Directions: |
Directions:Place flour in food processor fitted with metal chopping blade
In a small bowl, blend salt, honey, olive oil, and cool water; set aside
In a second small bowl, dissolve yeast in warm water and let proof 10 minutes. ( Proofing yeast means letting is sit in water on the counter for time listed. If it bubbles and become creamy, the yeast is good to use. If not, throw out and try again.)
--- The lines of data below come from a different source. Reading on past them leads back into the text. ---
Estimates, from a fitted model

# ML-estimated fundamental gap [electron volts]; ML-estimated static dielectric constant; ML-estimated formation enthalpy per atom [eV/at.]; ML-estimated melting temperature T_m [K]; ML-estimated total thermal conductivity [W/(m K)]
LiZn₀.₆Mg₀.₄Sb | 1.04 16.8 -0.50 1100 3.3
TbTiO₃ | 1.14 15.1 -3.58 2400 3.1
NaCl0.6O0.4 [Fm-3m] | 3.37 6.5 -1.74 860 2.4
Sb₂SiO₅ | 4.02 14.4 -2.08 1100 2.8
Co₂Mn₀.₇Mg₀.₃S₄ | 0.58 14.6 -0.68 1300 3.6
Cu2Zn0.57Cd0.43SnS4 | 1.41 10.8 -0.56 1200 2.8
ZnW0.43Mo0.57O4 | 3.47 11.1 -2.01 1400 2.1
Mn₀.₁Mg₃.₉HgTe₅ | 1.84 9.6 -0.83 1200 1.4
NbTlGe₃O₉ [P-6c2, #188] | 3.79 14.4 -2.01 1400 1.8
F₁₁O₅Y₇ | 7.78 10.5 -4.32 2000 4.8
BiSbRuO₆ | 1.11 27.7 -1.39 1400 4.7
Pr0.96Nd0.04AlO3 [R-3c] | 5.74 23.3 -3.69 2200 6.6
scandium(III) molybdate | 3.94 8.4 -2.56 1400 3.6
Er3TeO6Cl3 | 3.78 11.6 -2.86 1600 1.9
InSb0.72As0.28 | 0.12 16.0 -0.18 870 6.4
LiAg₃InSe₄ | 1.41 9.5 -0.51 1000 0.53
Rb₂H₂Sn₅S₃ | 1.52 13.8 -0.47 630 0.9
CN₆ | 4.95 3.86 0.70 280 4.3
Ho1.99Eu0.01O2S | 4.66 13.2 -3.69 2400 7.1
Na₂Sr₂Ta₂Y₂O₁₁ | 4.57 25.7 -3.26 2200 1.9
Bi₃Hg₀.₁IIn₁.₉Se₇ | 1.22 48.9 -0.43 1000 0.49
CoBrO | 2.49 6.7 -0.91 1000 5.8
S₀.₀₆TePb₀.₉₄ | 0.31 382 -0.36 1100 1.6
Cu₁.₉₂O₀.₇₈N₀.₁₈Br₀.₁₂ | 2.06 8.9 -0.39 1200 1.7
BaPt₂Se₃ | 1.28 13.7 -0.98 1400 1.4
Mg₂NbVBi₂O₁₀ | 2.82 19.6 -2.35 1300 1.4
TiTlS₁.₅Te₀.₅ | 0.75 39.7 -1.02 1200 1.5
BaBRhO₃F₂ | 2.46 8.9 -2.63 1400 3.0
Ga₀.₀₁Al₀.₉₉CuSe₂ | 2.66 8.3 -0.79 1400 3.1
Tl₂CdSiSe₄ [I-42m, #121] | 1.68 22.6 -0.53 980 0.45
FeOBr | 2.30 10.1 -1.25 1000 6.9
Ge₀.₇TePb₀.₃ | 0.51 74 -0.27 810 0.9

With the processor running. drizzle honey mixture down feed tube into flour, the add proofed yeast. Churn 20 - 30 seconds, until dough pulls from sides of work bowl and forms a ball. If the dough seems sticky, add a little extra flour and continue processing several seconds, until dough forms a ball. If dough is too crumbly, add a few drops of water as processor runs to form a ball. Transfer dough to lightly floured board and knead 3 -5 minutes, until smooth. Shape into a ball, place in a large greased bowl, turning to grease the whole surface. Cover with cloth and let rise for 30 minutes
Punch down and divide into 4 equal parts. Roll each piece into a smooth, firm ball. Place on ungreased baking sheet, cover with a damp towel and refrigerate until 1 hour before baking.
On floured board flatten the ball of dough into a circle 6 inches across. Place on well-floured baking sheet.
Preheat oven 500 degrees. Brush dough with tomato sauce or flavored olive oil and then favorite toppings, leaving about 1/2 inch border all around. Bake 10-12 minutes. Let sit one minute before slicing.